Square root within a square root

[Ross MC]

Hoping someone can push me in the right direction with this one. Plume snookered.

It's to simplify:
2√3(3+√3)

Guessing first calculate (a^2 - b^2*c) in the square, though the 2 is throwing this an I'm not sure how the answer is 6√3 + 6, an not 18√3 ?

 

[coolul007]

Hoping someone can push me in the right direction with this one. Plume snookered.

It's to simplify:
2√3(3+√3)

Guessing first calculate (a^2 - b^2*c) in the square, though the 2 is throwing this an I'm not sure how the answer is 6√3 + 6, an not 18√3 ?
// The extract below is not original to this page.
5.053], [8.029, 6.963, 7.066], [1.982, 8.431, 7.098], [1.995, 9.86, 5.104], [4.124, 0.048, 0.837], [4.072, 1.357, 2.921], [6.058, 2.634, 2.957], [6.042, 4.172, 1.003], [4.03, 0.004, 4.97], [4.008, 1.426, 7.078], [6.105, 2.71, 7.094], [6.091, 4.017, 5.02], [3.974, 5.521, 1.062], [4.024, 6.905, 3.067], [6.059, 8.393, 3.005], [6.102, 9.877, 1.042], [4.024, 5.494, 5.15], [4.023, 7.049, 7.167], [6.055, 8.455, 7.134], [6.04, 9.829, 5.101], [7.965, -0.037, 9.063], [7.977, 1.307, 11.006], [1.984, 2.682, 10.97], [1.995, 4.164, 9.011], [8.015, 0.068, 13.14], [0.031, 1.446, 15.222], [1.93, 2.902, 15.326], [1.95, 4.033, 13.141], [0.048, 5.49, 9.051], [8.036, 6.829, 11.103], [1.978, 8.395, 11.112], [1.938, 9.903, 9.063], [8.041, 5.489, 13.163], [8.07, 7.009, 15.142], [1.991, 8.625, 15.279], [1.989, 9.886, 13.17], [4.098, -0.08, 9.119], [4.071, 1.372, 11.092], [6.052, 2.663, 11.078], [6.026, 4.126, 9.087], [4.03, 0.019, 13.136], [3.989, 1.476, 15.271], [6.111, 2.848, 15.362], [6.094, 4.003, 13.161], [3.953, 5.487, 9.055], [4.02, 6.909, 11.037], [6.064, 8.409, 10.923], [6.104, 9.889, 8.988], [4.021, 5.485, 13.128], [3.971, 7.057, 15.145], [6.035, 8.451, 15.021], [6.038, 9.844, 13.007], [0.121, 0.146, 17.147], [0.017, 1.677, 18.964], [2.005, 3.002, 19.113], [2.0, 4.348, 17.155], [8.034, 0.266, 20.837], [0.007, 1.607, 23.082], [2.121, 3.127, 23.113], [2.009, 4.37, 21.07], [-0.0, 5.644, 17.207], [0.024, 7.082, 19.104], [2.008, 8.476, 18.961], [1.993, 10.043, 17.154], [0.023, 5.737, 21.106], [0.047, 7.077, 23.136], [1.86, 8.637, 23.254], [2.016, 10.043, 21.059], [3.893, 0.097, 17.291], [3.998, 1.647, 19.13], [6.026, 2.984, 19.094], [6.03, 4.35, 17.15], [4.007, 0.363, 21.141], [3.988, 1.663, 23.149], [5.896, 3.1, 23.119], [6.024, 4.375, 21.067], [4.011, 5.633, 17.132], [3.983, 7.079, 18.987], [6.016, 8.338, 19.046], [6.038, 9.999, 17.046], [3.997, 5.672, 20.903], [3.999, 7.123, 23.087], [6.207, 8.507, 23.124], [6.008, 10.04, 21.031], [0.141, 0.134, 25.26], [0.027, 1.67, 27.058], [2.001, 3.009, 27.113], [2.003, 4.373, 25.153], [8.039, 0.254, 28.921], [-0.002, 1.553, 31.17], [2.124, 3.051, 31.056], [1.997, 4.391, 29.082], [0.002, 5.718, 25.118], [0.028, 7.099, 27.075], [2.027, 8.478, 26.984], [2.019, 10.054, 25.168], [0.011, 5.769, 29.079], [0.001, 7.068, 31.127], [1.87, 8.5, 31.199], [2.03, 10.035, 29.08], [3.883, 0.234, 25.106], [3.994, 1.657, 27.05], [6.038, 2.969, 27.057], [6.032, 4.374, 25.134], [4.012, 0.374, 29.062], [4.016, 1.667, 31.036], [5.912, 3.031, 30.978], [6.04, 4.393, 29.014], [4.018, 5.637, 25.23], [3.984, 7.083, 27.078], [6.005, 8.338, 27.167], [6.017, 10.054, 25.205], [4.009, 5.682, 28.975], [4.043, 7.072, 31.2], [6.195, 8.541, 31.305], [6.009, 10.036, 29.17]]}, "run_times": ["r²SCAN+rVV10 relaxation of a strained layer in VASP, 2 runs (32 atoms): 1,229 to 2,381 s each on 16 vCPUs (AMD EPYC).", "r²SCAN and HSE06 levels of a strained layer in VASP, 2 runs (32 atoms): 545 to 1,634 s each on 16 vCPUs (AMD EPYC).", "r²SCAN levels of a strained layer, without and with spin–orbit coupling, in VASP, 2 runs (32 atoms): 411 to 931 s each on 16 vCPUs (AMD EPYC).", "r²SCAN relaxation of the superlattice in VASP (128 atoms): 5,002 s on 60 vCPUs (AMD EPYC)."]}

It's just the Distributive property:
(2)(\sqrt{3})(3 + \sqrt{3})
(2)(\sqrt{3})(3 ) + (2)(\sqrt{3})(\sqrt{3})
(2)(3 )(\sqrt{3}) + (2)(\sqrt{3})(\sqrt{3})

 

[Ross MC]

Thanks coolul007, haven't really been shown the Distributive way of working with squares like that, has helped shed some light on another tricky simplication.

 

[haruspex]

The title said 'square root within a square root', which implies you meant 2√(3(3+√3)), but the answer you say is correct matches (2√3)(3+√3).

 

[Mentallic]

There is no square root within a square root as your title suggested

Unless you meant that 2√3(3+√3) as 2\sqrt{3(3+\sqrt{3})} but that doesn't follow from the required answer, so yep, this problem can simply be solved with the distributive property.

edit: beaten to it.

 

[Mark44]

Mod note: Moving this thread to the Precalculus section under Homework & Coursework, which is where the OP should have started this thread.